This weekend, half of the audience watching the Super Bowl will be women. As the NFL has tried to figure out how to better engage and serve those female fans, one team has had a head start—the Kansas City Chiefs.
A few weeks ago, Kansas City Chiefs CMO Lara Krug came by Fortune‘s offices on a trip to New York. While the Chiefs didn’t make the Super Bowl this year, the rest of the league is still watching the team for tips on how to tap into the female fan base.
“The reality is that there were actually just as many female fans pre-Taylor Swift as there were perhaps after,” Krug says of her team’s most famous fan. “I just don’t think they were as prioritized in terms of how brands and clubs and leagues were thinking about their product offerings to them.”
So what’s different now?

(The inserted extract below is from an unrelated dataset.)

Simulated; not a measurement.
{"material": "amorphous Zr₀.₉La₀.₁O₁.₉₅ on GaN", "family": "amorphous insulators on GaN and silicon carbide", "design": {"channel": "GaN", "host": "Zr", "guest": "La", "share": 0.1, "nitrogen": 0}, "what": "one cell of amorphous Zr₀.₉La₀.₁O₁.₉₅", "formula": "La4Zr31O68", "method": "Quenched from the melt with the learned potential PET-MAD, which also gave the vibrations, and relaxed with its cell in r²SCAN (our DFT code). The gap with vibrations is from one snapshot, so its difference from the gap at rest is noisy. A gap is at Γ. It passes over one filled level for every 20 anions, and up to as many empty ones that are spread over fewer than ten atoms. The optical permittivity is from r²SCAN in VASP.", "check_against_measurements": {"summary": "Barriers for holes were compared with 18 photoemission values from three groups, mostly of simple oxides on GaN. A change of insulator within one group's values was 0.63 eV off, against 1.03 eV for predicting no change, but among the metal oxides alone it was hardly better than predicting no change. Barriers for electrons failed the same check (1.6 eV off, no better than no change), and oxynitrides, the interface's own dipole and the other properties are unchecked.", "properties": {"barrier for holes": {"bar": "missed, with an error in a change of 0.63 eV, where 0.5 was allowed and predicting no change gives 1.03", "least_change_taken_as_resolved": "0.65 eV"}}, "failed": {"barrier for electrons": "an error in a change of 1.63 eV, against a bar of 0.50 and 1.60 for predicting no change"}}, "known_limit": "Against 12 measured cases on GaN and SiC, ten of this method's conduction edges were within about 0.8 eV, as often high as low. MgO's was about 3 eV too low, and that of an oxide of Al and Ti 1.5 eV too high. So a change in the barrier for electrons between insulators was no better than predicting none.", "caveats": ["By our own rule, a cell is partly crystallised if its cations' strongest Bragg peak is over half a perfect crystal's. Glassy ones have 0.15 to 0.4 of it, and some lie between.", "The hybrid's gaps of these glasses can miss those of real films by about 2 eV either way. Silica's is 9.9 eV against a measured 8.9 (Afanas'ev and Stesmans, 2000), and MgO's barriers on GaN are 2.3 eV for holes and 0.1 for electrons, against a measured 1.2 and 2.8 (Supardan and colleagues, 2019)."], "quench_ps": 14.4, "partly_crystallised": false, "density_g_cm3": 5.523, "optical_permittivity_zz": 4.613, "gap_ev": {"r2scan": 4.284, "hse06": 5.364, "dielectric_dependent_pbe0": 5.816, "dielectric_dependent_pbe0_with_vibrations": 5.243}, "cations": {"La": {"anions_around": 7.5, "median_bond_angstrom": 2.478}, "Zr": {"anions_around": 6.516, "median_bond_angstrom": 2.131}}, "largest_force_left_ev_angstrom": 0.055, "structure_from_learned_potential": {"lattice_angstrom": [[11.12, 0.0, 0.0], [0.0, 11.12, 0.0], [0.0, 0.0, 11.12]], "sites_fractional": [["La", 0.8181, 0.1646, 0.1903], ["O", 0.1934, 0.053, 0.4895], ["Zr", 0.6404, 0.2902, 0.9486], ["Zr", 0.4918, 0.6499, 0.3715], ["Zr", 0.6633, 0.8124, 0.6538], ["Zr", 0.1416, 0.428, 0.5782], ["O", 0.9906, 0.9335, 0.1907], ["O", 0.2917, 0.9216, 0.0067], ["O", 0.7045, 0.9951, 0.2505], ["O", 0.6771, 0.1649, 0.4454], ["O", 0.5345, 0.4927, 0.6614], ["O", 0.0286, 0.8601, 0.4402], ["Zr", 0.1565, 0.722, 0.4572], ["O", 0.5584, 0.7987, 0.3027], ["Zr", 0.6237, 0.998, 0.4128], ["O", 0.8225, 0.843, 0.0369], ["O", 0.1515, 0.5424, 0.4248], ["Zr", 0.8697, 0.7482, 0.455], ["O", 0.4271, 0.728, 0.0114], ["Zr", 0.4214, 0.3528, 0.6448], ["La", 0.8303, 0.9928, 0.8642], ["Zr", 0.6411, 0.3462, 0.4102], ["O", 0.5489, 0.2616, 0.7873], ["O", 0.0865, 0.6946, 0.2527], ["O", 0.8174, 0.3582, 0.3039], ["O", 0.7468, 0.8775, 0.4936], ["Zr", 0.7194, 0.5092, 0.6798], ["O", 0.5564, 0.9169, 0.0665], ["O", 0.8778, 0.5777, 0.4182], ["O", 0.0846, 0.8183, 0.0147], ["O", 0.8923, 0.2898, 0.8236], ["Zr", 0.5658, 0.0864, 0.7063], ["O", 0.4691, 0.3362, 0.4523], ["O", 0.017, 0.6832, 0.583], ["Zr", 0.0544, 0.2169, 0.8469], ["Zr", 0.2223, 0.4678, 0.8903], ["O", 0.4404, 0.0452, 0.8396], ["O", 0.2118, 0.0068, 0.2314], ["O", 0.0005, 0.0901, 0.7006], ["Zr", 0.3356, 0.1657, 0.4391], ["Zr", 0.9537, 0.7317, 0.1217], ["O", 0.8887, 0.5505, 0.1672], ["Zr", 0.0562, 0.0137, 0.3411], ["O", 0.096, 0.8575, 0.7753], ["O", 0.9945, 0.0838, 0.9608], ["Zr", 0.1177, 0.993, 0.0686], ["O", 0.1545, 0.6249, 0.8134], ["O", 0.5535, 0.9492, 0.5833], ["O", 0.2152, 0.6043, 0.0414], ["O", 0.434, 0.1638, 0.5975], ["Zr", 0.2268, 0.5807, 0.2189], ["Zr", 0.3562, 0.187, 0.9074], ["O", 0.2695, 0.7566, 0.5813], ["O", 0.3067, 0.5072, 0.6264], ["O", 0.1135, 0.4368, 0.221], ["O", 0.724, 0.141, 0.9886], ["O", 0.6957, 0.4753, 0.8649], ["Zr", 0.981, 0.7015, 0.7629], ["O", 0.7367, 0.3737, 0.5662], ["O", 0.4508, 0.0435, 0.3609], ["O", 0.3258, 0.3318, 0.8085], ["Zr", 0.44, 0.3482, 0.1743], ["Zr", 0.2346, 0.7535, 0.9283], ["O", 0.2054, 0.1608, 0.0065], ["O", 0.0654, 0.3666, 0.9797], ["O", 0.5698, 0.705, 0.7954], ["O", 0.3997, 0.5145, 0.2522], ["O", 0.7885, 0.3657, 0.0494], ["O", 0.8367, 0.8151, 0.7384], ["Zr", 0.6944, 0.8327, 0.1598], ["O", 0.2139, 0.1148, 0.7802], ["Zr", 0.1485, 0.9948, 0.6739], ["La", 0.8691, 0.2014, 0.5685], ["O", 0.4841, 0.2205, 0.0329], ["Zr", 0.8955, 0.4553, 0.9197], ["O", 0.6103, 0.3069, 0.2294], ["Zr", 0.9664, 0.4598, 0.3361], ["O", 0.3161, 0.7202, 0.3257], ["O", 0.3045, 0.2525, 0.2641], ["O", 0.2525, 0.2971, 0.5451], ["Zr", 0.7184, 0.4892, 0.1744], ["O", 0.1102, 0.3841, 0.7535], ["O", 0.0059, 0.3537, 0.4839], ["Zr", 0.5408, 0.5962, 0.9486], ["O", 0.7415, 0.1031, 0.6998], ["O", 0.915, 0.1031, 0.391], ["O", 0.7438, 0.6604, 0.5868], ["O", 0.6297, 0.9272, 0.8039], ["O", 0.6566, 0.6492, 0.095], ["O", 0.8305, 0.7655, 0.2716], ["O", 0.9437, 0.6322, 0.9475], ["La", 0.3885, 0.9041, 0.2032], ["O", 0.3509, 0.8052, 0.7935], ["O", 0.384, 0.5584, 0.857], ["Zr", 0.484, 0.8786, 0.9051], ["O", 0.8937, 0.5311, 0.7464], ["O", 0.0383, 0.1689, 0.1977], ["O", 0.6283, 0.5276, 0.3406], ["Zr", 0.1601, 0.283, 0.1403], ["O", 0.5568, 0.4421, 0.0506], ["O", 0.5083, 0.7027, 0.5425], ["Zr", 0.3958, 0.6572, 0.6827], ["O", 0.3014, 0.3784, 0.0482]]}, "structure_after_r2scan": {"lattice_angstrom": [[11.253, 0.218, 0.257], [0.218, 11.056, 0.129], [0.257, 0.129, 10.817]], "sites_fractional": [["La", 0.8248, 0.1533, 0.1785], ["O", 0.1847, 0.0657, 0.509], ["Zr", 0.6378, 0.2638, 0.9401], ["Zr", 0.4894, 0.6424, 0.3531], ["Zr", 0.6876, 0.8108, 0.6536], ["Zr", 0.1458, 0.4701, 0.5727], ["O", 0.9692, 0.9905, 0.2162], ["O", 0.2881, 0.9328, 0.0212], ["O", 0.6981, 0.9871, 0.2436], ["O", 0.6557, 0.1522, 0.4984], ["O", 0.559, 0.417, 0.5889], ["O", 0.0184, 0.8617, 0.4451], ["Zr", 0.1657, 0.7415, 0.4254], ["O", 0.5604, 0.8006, 0.3015], ["Zr", 0.6222, 0.9929, 0.4153], ["O", 0.8317, 0.8202, 0.0288], ["O", 0.2027, 0.5607, 0.4128], ["Zr", 0.8798, 0.73, 0.4357], ["O", 0.4104, 0.7165, 0.9684], ["Zr", 0.4017, 0.3658, 0.6731], ["La", 0.8546, 0.9734, 0.8737], ["Zr", 0.6382, 0.335, 0.4176], ["O", 0.4975, 0.2629, 0.8112], ["O", 0.0831, 0.704, 0.2547], ["O", 0.8035, 0.3499, 0.2895], ["O", 0.7539, 0.8708, 0.4813], ["Zr", 0.7153, 0.4987, 0.6564], ["O", 0.5539, 0.8932, 0.0535], ["O", 0.909, 0.5599, 0.3918], ["O", 0.0714, 0.8402, 0.0325], ["O", 0.9394, 0.3009, 0.8075], ["Zr", 0.5714, 0.1035, 0.6922], ["O", 0.4614, 0.3071, 0.3919], ["O", 0.0449, 0.6547, 0.5642], ["Zr", 0.0831, 0.2027, 0.8601], ["Zr", 0.2152, 0.4907, 0.8975], ["O", 0.4624, 0.0403, 0.8366], ["O", 0.1961, 0.9962, 0.2582], ["O", 0.0178, 0.0776, 0.7275], ["Zr", 0.331, 0.1804, 0.45], ["Zr", 0.9609, 0.7033, 0.1128], ["O", 0.8731, 0.5377, 0.1054], ["Zr", 0.0428, 0.0349, 0.3764], ["O", 0.0853, 0.8475, 0.79], ["O", 0.9885, 0.1011, 0.987], ["Zr", 0.1125, 0.0008, 0.0953], ["O", 0.2155, 0.6561, 0.7985], ["O", 0.5604, 0.9422, 0.5962], ["O", 0.1983, 0.6265, 0.0392], ["O", 0.4284, 0.1808, 0.6094], ["Zr", 0.2334, 0.5693, 0.2146], ["Zr", 0.3586, 0.1712, 0.9112], ["O", 0.2521, 0.8066, 0.5705], ["O", 0.3131, 0.5265, 0.6265], ["O", 0.0953, 0.4522, 0.2362], ["O", 0.7229, 0.1171, 0.9996], ["O", 0.6485, 0.4611, 0.831], ["Zr", 0.0008, 0.6833, 0.749], ["O", 0.7815, 0.3797, 0.534], ["O", 0.4484, 0.0435, 0.3778], ["O", 0.26, 0.3132, 0.8263], ["Zr", 0.4441, 0.3325, 0.1977], ["Zr", 0.2239, 0.7834, 0.9328], ["O", 0.2005, 0.1633, 0.0256], ["O", 0.0738, 0.3719, 0.9829], ["O", 0.5538, 0.7117, 0.7683], ["O", 0.4046, 0.5144, 0.2501], ["O", 0.7823, 0.3528, 0.0145], ["O", 0.8597, 0.8044, 0.7151], ["Zr", 0.6902, 0.8198, 0.1522], ["O", 0.2287, 0.0852, 0.8002], ["Zr", 0.1779, 0.9673, 0.6818], ["La", 0.8813, 0.2088, 0.6196], ["O", 0.4669, 0.2035, 0.0508], ["Zr", 0.9152, 0.4543, 0.9166], ["O", 0.6214, 0.2869, 0.2249], ["Zr", 0.957, 0.396, 0.3554], ["O", 0.3201, 0.7338, 0.2985], ["O", 0.2902, 0.241, 0.268], ["O", 0.2606, 0.3214, 0.5589], ["Zr", 0.7098, 0.4699, 0.1574], ["O", 0.0891, 0.486, 0.7554], ["O", 0.0281, 0.3504, 0.5161], ["Zr", 0.5307, 0.5704, 0.9354], ["O", 0.7137, 0.1783, 0.763], ["O", 0.8987, 0.1226, 0.4314], ["O", 0.7422, 0.6529, 0.5622], ["O", 0.6619, 0.9252, 0.8028], ["O", 0.6382, 0.639, 0.0859], ["O", 0.8318, 0.7476, 0.258], ["O", 0.9964, 0.6264, 0.9309], ["La", 0.3933, 0.9263, 0.2102], ["O", 0.335, 0.8547, 0.7802], ["O", 0.3978, 0.5016, 0.8397], ["Zr", 0.496, 0.8667, 0.885], ["O", 0.8597, 0.5476, 0.7593], ["O", 0.0295, 0.2223, 0.2531], ["O", 0.6262, 0.5136, 0.3324], ["Zr", 0.1586, 0.2984, 0.1502], ["O", 0.5547, 0.4238, 0.0524], ["O", 0.4782, 0.6785, 0.5271], ["Zr", 0.3678, 0.6942, 0.6761], ["O", 0.2907, 0.4136, 0.0831]]}, "run_times": ["r²SCAN and HSE06 on the channel's crystal in our DFT code (4 atoms): 11 s on 16 vCPUs (Intel Xeon).", "melt, quench and vibrations of the glass with PET-MAD, 6 runs (103 atoms): 1,222 to 3,414 s each on 4 vCPUs (AMD EPYC, Intel Xeon).", "r²SCAN relaxation of the glass in our DFT code, 6 runs (103 atoms): 112 to 885 s each on 16 vCPUs (AMD EPYC, Intel Xeon).", "levels of the glass in our DFT code, once with HSE06 and twice with dielectric-dependent PBE0, 6 runs (103 atoms): 249 to 346 s each on 16 vCPUs (AMD EPYC, Intel Xeon).", "melt and quench of the insulator on the channel with PET-MAD, 10 runs (283 atoms): 774 to 5,680 s each on 16 vCPUs (AMD EPYC, Intel Xeon).", "r²SCAN relaxation of the stack in our DFT code, 10 runs (373 atoms): 333 to 715 s each on 16 vCPUs (AMD EPYC, Intel Xeon)."]}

Merch collaborations are the “lowest lift” way to engage female fans. Partnerships with Abercrombie, Zara, and other brands are reaching her where she’s already shopping—rather than requiring her to buy gear from the team store.
The Chiefs have been focused on the “millennial mom” who might be bringing her kids to games. “Bringing your kids for a six-hour game or four-hour game—that’s a long commitment,” Krug explains. Nursing rooms in stadiums, tailgate suites for rental (rather than just a parking lot) can all make that a more appealing prospect for her (and make it feel like she’s getting her money’s worth after shelling out for tickets for the whole family).